What the task asks. Using the records below, write out again exactly the lines that begin at the line containing "GPa, PBE, computed" and end at the line containing "R-3m, no. 166).", and no other lines.

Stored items

Computed values

According to ωB97M-V//ωB97X-D3(BJ), gaseous SnCl3I (name: trichloroiodotin) has a Sn 5s character of the excess-electron orbital in the relaxed anion of 32 %, an I 5p character of the excess-electron orbital in the relaxed anion of 29 %, a Cl 3p character of the excess-electron orbital in the relaxed anion of 26 %, a Sn 5p character of the excess-electron orbital in the relaxed anion of 8 % and a r$_{rms}$ of the extra electron's orbital in the relaxed anion of 2.5 Å.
First-principles data

tetragonal Zr3GeO8 [I-42m, #121] by ωB97X => calculated energy band gap 10.94 eV
monoclinic PtSBr2 [P2_1/m, #11], biaxially strained by -1% in the (100) plane by LDA => elastic strain energy 0.872 meV atom⁻¹, average in-plane stress (σ_xx + σ_yy)/2 (tensile > 0) -0.622 GPa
First-principles data

Formula, Space group, Case, Theory, Result, expt.
Ga4Se3S, "P3m1, #156", -, PBE+D3(BJ), mean distance to the nearest neighbour 2.436 Å; lattice constant a 3.728 Å; mean distance from the Ga site to its 4 nearest neighbours 2.444 Å, -
Cd3Hg2S4Se, "R3m, #160", -, PET-OMat-S (machine-learned potential), elastic constant C44 14.30 GPa; Poisson's ratio (Hill average) 0.350; longitudinal speed of sound in a polycrystal 3.514 km/s; transverse speed of sound in a polycrystal 1.689 km/s; elastic Debye temperature 187.9 K, -
GaAs, "Pa-3, #205", in the unit cell of InAs, LDA, computed band gap 0.00 eV, "unstrained GaAs (F-43m): band gap = 1.42 eV (300 K, bulk)"
anatase TiO2, "I41/amd, #141", "(100) in-plane biaxial strain of +3%, no out-of-plane cell relaxation", PBEsol, mean electron effective mass 0.62 electron masses, "unstrained TiO2 (anatase, I41/amd): electron mass = 1 m_e (single crystal)"
ScAlN2, "R-3m, #166", -, MACE-MPA-0 (machine-learned potential), energy relative to the P4/mmm order -122.6 meV/atom, -
Al2SeS, -, sheet, optB88-vdW, mean electron effective mass 0.55 electron masses, -
Al4PAs3, "Amm2, #38", -, B3LYP, computed smallest direct gap 2.752 eV, -
MgZnO2, "Cm, #8", uniaxially strained by -2.4% along [010], PBE, computed band gap 1.74 eV, "MgZnO2 (alloy, P63mc): band gap = 4.5 eV (film)"
TlNaLi2Cl6, "Pmm2, #25", at p = 4.5 GPa, vdW-DF2, volume 22.2 Å³ per atom, -
HfRuSi, F-43m, on the lattice of HfCoSi, WC, density of states within about 0.2 eV of the Fermi level 1.198 states/eV per atom; mean Fermi velocity 3.219 10⁵ m/s, -
MnFe2Pd3, "P4/mmm, #123", -, WC, density of states within about 0.2 eV of the Fermi level 0.729 states/eV per atom; spin polarisation near the Fermi level -59.88 %; largest spin moment on one atom 3.817 μB, -
Zr2SSeTe2, "P3m1, #156", "+2% uniaxial deformation along [1-100], cell otherwise fixed", PBE+D3(BJ), mean distance to the nearest neighbour 2.727 Å; shortest distance from S to its first shell of neighbours 2.559 Å; longest distance from S to its first shell of neighbours 2.566 Å, -
Al4P2AsSb, "Pm, #6", -, r2SCAN, lowest optical phonon at the zone centre (negative if imaginary) 64.16 cm⁻¹, -
LaSc2BiO6, "R3, #146", -, PBEsol, hole mass (harmonic mean over directions) 9.059 m_e; shear modulus (Hill average) 64.66 GPa; Young's modulus (Hill average) 165.7 GPa; elastic constant C11 258.8 GPa; elastic constant C12 127.1 GPa, -
β-TiBr3, "P63/mcm, #193", -, PBE, net magnetic moment 0.06 μB per atom, -
Al3PAsSb, Cm, -, PBE+D3(BJ), formation energy -0.33 eV per atom, -
LiZnVS4, "I-4, #82", at p = 0.5 GPa, PBE, computed band gap 0.67 eV, -
BaTiO3, "Amm2, #38", "biaxial ε∥ = +1.2%, (001) plane", LDA, "energy relative to the unstrained cell 4.154 meV/atom; mean in-plane stress, positive in tension 4.412 GPa", -
Ta3Ni3Ge2Si, "P-6, #174", -, LDA (VWN), computed band gap 0.00 eV, -
Cd3Hg3S5Se, "Cm, #8", -, Stillinger-Weber (force field), volume 25.5 Å³ per atom, -
Ge2V2Te5, P3m1, -, PBEsol, computed band gap 0.00 eV, -
Ba2SrTi3O9, "Pm, #6", -, r²SCAN+rVV10, mean electron effective mass 0.73 electron masses, -
WTeO6, -, nanosheet, PBEsol, mean distance to the nearest neighbour 1.846 Å; height between the outermost atoms 6.472 Å; lattice constant a 3.764 Å; lattice constant b 3.765 Å; mean distance from the Te site to its 5 nearest neighbours 1.935 Å, -
InSb, "I-4m2, #119", in the unit cell of GaSb, PBEsol, computed band gap 0.00 eV, "unstrained InSb (zincblende, F-43m): band gap = 0.18 eV (298 K)"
Task: estimate the PET-MAD-S 1.6 (machine-learned potential) result for InGa2B2As5 (space group I-4m2).
Answer: GH 52.81 GPa, Hill Young's modulus EH 130.5 GPa, elastic modulus C11 153.3 GPa, elastic modulus C12 33.96 GPa, elastic modulus C13 53.31 GPa and elastic modulus C33 153.6 GPa

Task: estimate the PET-MAD-S 1.6 (machine-learned potential) result for Al₃Sc₂Y₂N₇ (space group R-3m, no. 166).
Answer: GH 131.9 GPa, Hill Young's modulus EH 323.5 GPa, elastic modulus C11 375.7 GPa, elastic modulus C12 131.9 GPa, elastic modulus C13 74.12 GPa and elastic modulus C33 460.9 GPa

Q: What does PBEsol+D3(BJ)+SOC give for ordered AlAs₀.₅Sb₀.₅ (space group P-4m2, no. 115) (on the lattice of Ga2AsSb)?
A: The GH is 33.46 GPa, the Hill Young's modulus EH is 86.68 GPa, the elastic modulus C11 is 122.9 GPa, the elastic modulus C12 is 33.66 GPa and the elastic modulus C13 is 55.64 GPa.

Q: What does PET-OMat-S (machine-learned potential) give for SbAsV₂O₈ (space group P1, no. 1)?
A: The GH is 32.74 GPa, the Hill Young's modulus EH is 81.27 GPa, the polycrystalline Poisson's ratio ν (Hill average) is 0.241, the polycrystalline longitudinal sound velocity is 4.515 km/s, the polycrystalline transverse sound velocity is 2.636 km/s and the Debye characteristic temperature from elastic data is 374.8 K.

We ran r2SCAN+rVV10 on Ba2 Bi4 In2 Sn1 (C2/m, #12) and found that its band centre from the Fermi level (filled shells, Bi 6p) is -2.50 eV. We ran DFT-r2SCAN on Pd6GeSb (P4/mmm) and found that its permittivity at 633 nm (ε1) is -5.7 and its permittivity at 633 nm (ε2) is 42.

HSE06 hybrid DFT run on tetragonal RbK2WS4 (I-42m, #121) finished: electronic density of states near the Fermi level (within about 0.4 eV) = 0.511 states/eV per atom, Γ-point frequency of the computational cell's topmost phonon branch = 439.2 1/cm
DFT (PBEsol) run on hexagonal RbBrF2 (P63/mmc, #194) finished: volume per atom = 27 Å3/atom
rVV10 run on orthorhombic SnTe (Pnma, #62), at 3 GPa finished: volume per atom = 31 Å3/atom; vs observed: SnTe (Fm-3m) at ambient pressure: volume = 31.11 Å³/atom (diffraction)
WC run on Sc4HfCd (P4/mmm) finished: E_f = -0.1 eV atom⁻¹
DFT (PBEsol) run on rhombohedral BaPd4O8 (R-3m, #166) (remark: without LO-TO splitting) finished: ω_max(Γ) = 525 1/cm
r2SCAN meta-GGA run on orthorhombic Sc2GaAl (Pmma, #51) finished: E_f = -0.6 eV atom⁻¹
LAK run on tetragonal TiZn2Sn (P4/mmm, #123) finished: electronic density of states near the Fermi level (within about 0.2 eV) = 0.308 states/eV per atom, average electron speed at the Fermi level = 6.286 10⁵ m/s
r2SCAN meta-GGA run on K2S2O5 (P21/m), -2.25% biaxial strain in the (001) plane (remark: without LO-TO splitting) finished: ω_max(Γ) = 1188 1/cm
DFT (PBEsol) run on tetragonal Sr2AlNbO6 (I4/m, #87) finished: single-crystal elastic constant C33 = 309.9 GPa, single-crystal elastic constant C44 = 75.84 GPa, ν_VRH = 0.281, v_L (polycrystal) = 7.351 km/s, v_t (polycrystal) = 4.053 km/s, Debye temperature Θ_D from the average sound velocity = 592.4 K
DFT (PBEsol) run on tetragonal PdNi3Ge2 (P4mm, #99) finished: E_f = -0.4 eV atom⁻¹
PBEsol+D3 run on Mg3BeSeTe3 (Pmm2) (remark: doubtful) finished: harmonic mean of the directional hole effective masses = 0.509 m_0
vdW-DF2 run on AcSBr (P4/nmm) finished: electron effective mass m* = 0.66 m_0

{"compound": "GaPO4", "space_group": "No. 180", "method": "MACE-MPA-0 (machine-learned potential)", "energy of formation [eV/atom]": -2.27, "measured": "GaPO4 (trigonal, P3121): formation enthalpy = -1413 kJ/mol, or -2.441 eV/atom"}
{"compound": "Hf2TaZrS8", "space_group": "P3m1", "method": "vdW-DF2", "energy of formation [eV/atom]": -1.61}
{"compound": "Pb4Sn2S3Se3", "space_group": "No. 8", "method": "PBEsol", "energy of formation [eV/atom]": -0.51}
{"compound": "Al2SSeTe", "space_group": "P1", "system": "P1 order with 62% unlike pairs", "method": "MS2", "remark": "doubtful: it includes the strain energy of another functional's geometry", "energy of formation [eV/atom]": -0.85}
{"compound": "Ti4AlC2Se", "space_group": "No. 187", "method": "RPA@r2SCAN", "energy of formation [eV/atom]": -0.93}
{"compound": "TiNbV2N4", "space_group": "No. 123", "method": "r2SCAN", "remark": "doubtful: a missing or small moment may come from starting with too little spin, or none", "energy of formation [eV/atom]": -1.35}
{"compound": "Ag2CdGeTe4", "space_group": "No. 121", "method": "PBEsol", "energy of formation [eV/atom]": -0.11}
{"compound": "Hf2VWC4", "space_group": "No. 12", "method": "LDA", "remark": "doubtful: it includes the strain energy of another functional's geometry", "energy of formation [eV/atom]": -0.61}
{"compound": "Ba3CaTa4Ir4", "space_group": "No. 107", "method": "PBEsol", "energy of formation [eV/atom]": -0.26}
{"compound": "ZrMo2Se8", "space_group": "No. 164", "method": "r2SCAN", "remark": "doubtful: it includes the strain energy of another functional's geometry", "energy of formation [eV/atom]": -0.40}
{"compound": "In3BP2As2", "space_group": "Cmm2", "method": "r2SCAN", "energy of formation [eV/atom]": -0.15}
{"compound": "CoPt6Sn", "space_group": "No. 123", "method": "r2SCAN", "energy of formation [eV/atom]": -0.24}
Computed values

SiO₂/Si(110), Si atom (bonded to 3 O at 1.63 to 1.64 Å and 1 Si at 2.38 Å; 1.4 Å from the defect's centre; 5.4 Å into the amorphous SiO2 from the interface) at an O vacancy (charge 0; 4.7 Å into the amorphous SiO2 from the interface) in a stack / PBEsol ΔSCF on HSE06 geometries (remark: atoms' shifts narrowly missed their lab check; one small model of the interface; the frozen core made Si's shifts 12% too large in test molecules) / Si 2p core-level shift relative to the same atom in the defect-free structure -0.67 eV / initial-state contribution to the Si 2p core-level shift relative to the same atom without the defect -0.24 eV / final-state component of the Si 2p CLS vs. the same atom in the defect-free cell -0.43 eV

We ran PBEsol on SmTi2FeN (space group No. 123) (pressurized to 3 GPa) and found that its lattice constant a is 3.989 Å, its lattice constant c is 4.736 Å, its density is 6.962 g/cm³, its mean distance to the nearest neighbour is 2.234 Å and its mean distance from the Fe site to its 12 nearest neighbours is 3.004 Å. When Sn3O4 (space group No. 14) (uniaxially strained by -1.5% along [001]) is calculated with HSE06, the theoretical smallest direct gap is 2.767 eV. When Ca3SiO5 (space group No. 140) is calculated with MACE-MPA-0 (machine-learned potential), the lowest optical phonon at the zone centre (negative if imaginary) is -86.70 cm⁻¹. When Pd2Ge (space group P63/mmc) is calculated with r²SCAN, the volume is 15.0 Å³/atom. We ran HSE06+BSE on fcc Ar (space group No. 225) and found that its energy of the lowest bright exciton is 7.654 eV. We ran PET-MAD-S 1.6 (machine-learned potential) on SrZn2Sb2 (space group No. 164) (uniaxially strained by -1.2% along [1-100]) and found that its energy relative to the unstrained cell is 0.925 meV/atom and its uniaxial stress, positive in tension is -0.888 GPa. When ZnNbF6 (space group No. 225) ((001) biaxial strain, ε = -1%) is calculated with r²SCAN, the density is 3.610 g/cm³, the mean distance to the nearest neighbour is 1.974 Å, the shortest distance from Zn to its first shell of neighbours is 1.982 Å, the longest distance from Zn to its first shell of neighbours is 2.030 Å and the strain normal to the (001) plane is 0.403 %. When Bi3SbS3 (space group No. 11) ((100) biaxial strain, ε = +2%) is calculated with PET-MAD-S 1.6 (machine-learned potential), the volume is 31.7 Å³/atom. We ran MACE-MPA-0 (machine-learned potential) on BaSbAsO6 (space group No. 162) and found that its lowest optical phonon at the zone centre (negative if imaginary) is 56.98 cm⁻¹. When CsRb2CoO4 (space group I-4m2) is calculated with PBE0, the net moment is 0.50 μB/atom. We ran HSE06 on K2Ca2SbBi (space group No. 99) and found that its theoretical band gap is 1.74 eV. We ran r²SCAN on MnCuSi (space group Cm) and found that its volume is 12.3 Å³/atom. When SrGa2O4 (space group No. 62) (in the CaGa2O4 lattice) is calculated with PBEsol, the hole mass (harmonic mean over directions) is 1.279 m_e. We ran PET-MAD-S 1.6 (machine-learned potential) on Cd4Zn2Se5Te (space group No. 156) and found that its energy of formation is -0.72 eV/atom. We ran LDA on KCN (space group No. 59) and found that its bulk modulus is 22 GPa. When KCN (cubic, Fm-3m) is measured, the bulk modulus is 14.3 GPa (single crystal, 298 K, derived from single-crystal elastic constants). We ran HSE06+D3(BJ) on C20H12N4S4 (space group C2/c) (at 3 GPa) and found that its theoretical smallest direct gap is 1.797 eV.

We ran HSE06 on GaBN2 [#38] and found that its calculated band gap is 3.92 eV.

We ran HSE03 on the (0001) surface plane of MgCoO3 [#148] (18.0-Å-thick slab) and found that its calculated band gap is 1.13 eV.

According to r2SCAN, the 99Ru Mössbauer spectrum of Hf4FeRu3 (Pmmm) has a mean isomer shift against Ru metal of -0.05 mm/s. At the r2SCAN level, the Mössbauer signal from 99Ru nuclei in Ru4RhAl5 (P4/mmm) shows a mean isomer shift against Ru metal of -0.39 mm/s. At the r2SCAN level, the Mössbauer signal from 99Ru nuclei in Nb5MnRu10B4 (P4/m) shows a mean isomer shift against Ru metal of -0.11 mm/s. According to r2SCAN, the Mössbauer signal from 99Ru nuclei in Sr5Ru2N7 (P-1) has a mean isomer shift against Ru metal of 0.44 mm/s. According to r2SCAN, the Mössbauer signal from 99Ru nuclei in Y2Ru3Si5 (P4/mnc) has a mean isomer shift against Ru metal of -0.31 mm/s. According to r2SCAN, the Mössbauer signal from 99Ru nuclei in ZrV2Ru3 (P4/mmm) has a mean isomer shift against Ru metal of 0.08 mm/s. According to r2SCAN, the Mössbauer signal from 99Ru nuclei in MgTi4Ru5 (P4/mmm) has a mean isomer shift against Ru metal of -0.05 mm/s. According to r2SCAN, the Mössbauer signal from 99Ru nuclei in La3Ru8B6 (Fmmm) has a mean isomer shift against Ru metal of -0.15 mm/s. According to r2SCAN, the Mössbauer signal from 99Ru nuclei in Ru2P (diruthenium phosphide) (Pnma) has a mean isomer shift against Ru metal of -0.49 mm/s. At the r2SCAN level, the Mössbauer signal from 99Ru nuclei in La8Ru3Rh (Cm) shows a mean isomer shift against Ru metal of 0.14 mm/s. According to r2SCAN, the 99Ru Mössbauer spectrum of RuAs3O9 (P-1) has a mean isomer shift against Ru metal of -0.62 mm/s. At the r2SCAN level, the Mössbauer signal from 99Ru nuclei in Ta4Ru5Sn (P4/mmm) shows a mean isomer shift against Ru metal of -0.15 mm/s. At the r2SCAN level, the Mössbauer signal from 99Ru nuclei in Ca2CoRu3B4 (P-4m2) shows a mean isomer shift against Ru metal of -0.02 mm/s. According to r2SCAN, the Mössbauer signal from 99Ru nuclei in Ta2Ru5As (Pbam) has a mean isomer shift against Ru metal of -0.19 mm/s. At the r2SCAN level, the 99Ru Mössbauer spectrum of ScV4Ru5 (P4/mmm) shows a mean isomer shift against Ru metal of 0.05 mm/s. According to r2SCAN, the Mössbauer signal from 99Ru nuclei in La2Ru3Si5 (Ibam) has a mean isomer shift against Ru metal of -0.30 mm/s.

Simulation summary

| compound | method | degree of elongation of the equilibrium particle shape | equilibrium morphology flatness | Wulff area ratio A_{hkl}/A_total for the dominant form [%] | average surface energy of the equilibrium crystal shape [J/m²] | E_f of a 5 nm nanoparticle [eV/atom] | equilibrium morphology sphericity | lab value |
|---|---|---|---|---|---|---|---|---|
| fcc Cu | r²SCAN | 1 | 1 | 52 | 1.686 | 0.152 | 0.95 | mean surface energy = 1.65 J/m² (solid-vapor) |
[r2SCAN+rVV10] Ag₆RhBr₁₂ (space group R3̄, No. 148): electrons per atom (filled shells, Ag 4d) = 9.8, band centre from the Fermi level (filled shells, Ag 4d) = -3.14 eV, electrons per atom (filled shells, Rh 4d) = 7.8, band centre from the Fermi level (filled shells, Rh 4d) = -2.57 eV, electrons per atom (filled shells, Br 4p) = 5.4, band centre from the Fermi level (filled shells, Br 4p) = -2.70 eV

First-principles data

Compound; Symmetry; System; Functional; Remark; Result
monoclinic MgAg2SnSe4; C2, monoclinic; -; PBEsol; -; cell volume per atom 26.7 A^3/atom
cubic YbNi2; Fd-3m, cubic; neutral V(Yb), 24 atoms/cell; LDA; doubtful; N(E) within ~0.4 eV of EF 0.724 states/eV per atom
SrMg6La5; -; (001) film, about 8 Å thick ({110} on the underlying cubic axes); r²SCAN; -; electron work function 3.38 eV
tetragonal Mo6CoPt; P4/mmm, tetragonal; -; HSE06; -; N(E) within ~0.4 eV of EF 0.742 states/eV per atom
monoclinic Ba3Au4Cu2; C2/m, monoclinic; Li(Cu), 1 out of 6; r²SCAN; -; substitution energy E_sub -0.32 eV
cubic CaRhP; P213, cubic; -; PBEsol; -; cell volume per atom 19.2 A^3/atom
orthorhombic Nb2MoSiGe; Pmc21, orthorhombic; -; vdW-DF2; -; "N(E) within ~0.4 eV of EF 0.710 states/eV per atom; ΔE_mix vs. P4/mbm Nb2MoSi2 and P4/mbm Nb2MoGe2 2.272 meV/atom"
tetragonal FeNi6Zn; P4/mmm, tetragonal; -; r²SCAN; -; "N(E) within ~0.4 eV of EF 0.625 states/eV per atom; spin polarization P close to the Fermi level -49.39 %; maximum local spin moment 3.083 μ_B"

Final answer.
LiZnVS4, "I-4, #82", at p = 0.5 GPa, PBE, computed band gap 0.67 eV, -
BaTiO3, "Amm2, #38", "biaxial ε∥ = +1.2%, (001) plane", LDA, "energy relative to the unstrained cell 4.154 meV/atom; mean in-plane stress, positive in tension 4.412 GPa", -
Ta3Ni3Ge2Si, "P-6, #174", -, LDA (VWN), computed band gap 0.00 eV, -
Cd3Hg3S5Se, "Cm, #8", -, Stillinger-Weber (force field), volume 25.5 Å³ per atom, -
Ge2V2Te5, P3m1, -, PBEsol, computed band gap 0.00 eV, -
Ba2SrTi3O9, "Pm, #6", -, r²SCAN+rVV10, mean electron effective mass 0.73 electron masses, -
WTeO6, -, nanosheet, PBEsol, mean distance to the nearest neighbour 1.846 Å; height between the outermost atoms 6.472 Å; lattice constant a 3.764 Å; lattice constant b 3.765 Å; mean distance from the Te site to its 5 nearest neighbours 1.935 Å, -
InSb, "I-4m2, #119", in the unit cell of GaSb, PBEsol, computed band gap 0.00 eV, "unstrained InSb (zincblende, F-43m): band gap = 0.18 eV (298 K)"
Task: estimate the PET-MAD-S 1.6 (machine-learned potential) result for InGa2B2As5 (space group I-4m2).
Answer: GH 52.81 GPa, Hill Young's modulus EH 130.5 GPa, elastic modulus C11 153.3 GPa, elastic modulus C12 33.96 GPa, elastic modulus C13 53.31 GPa and elastic modulus C33 153.6 GPa

Task: estimate the PET-MAD-S 1.6 (machine-learned potential) result for Al₃Sc₂Y₂N₇ (space group R-3m, no. 166).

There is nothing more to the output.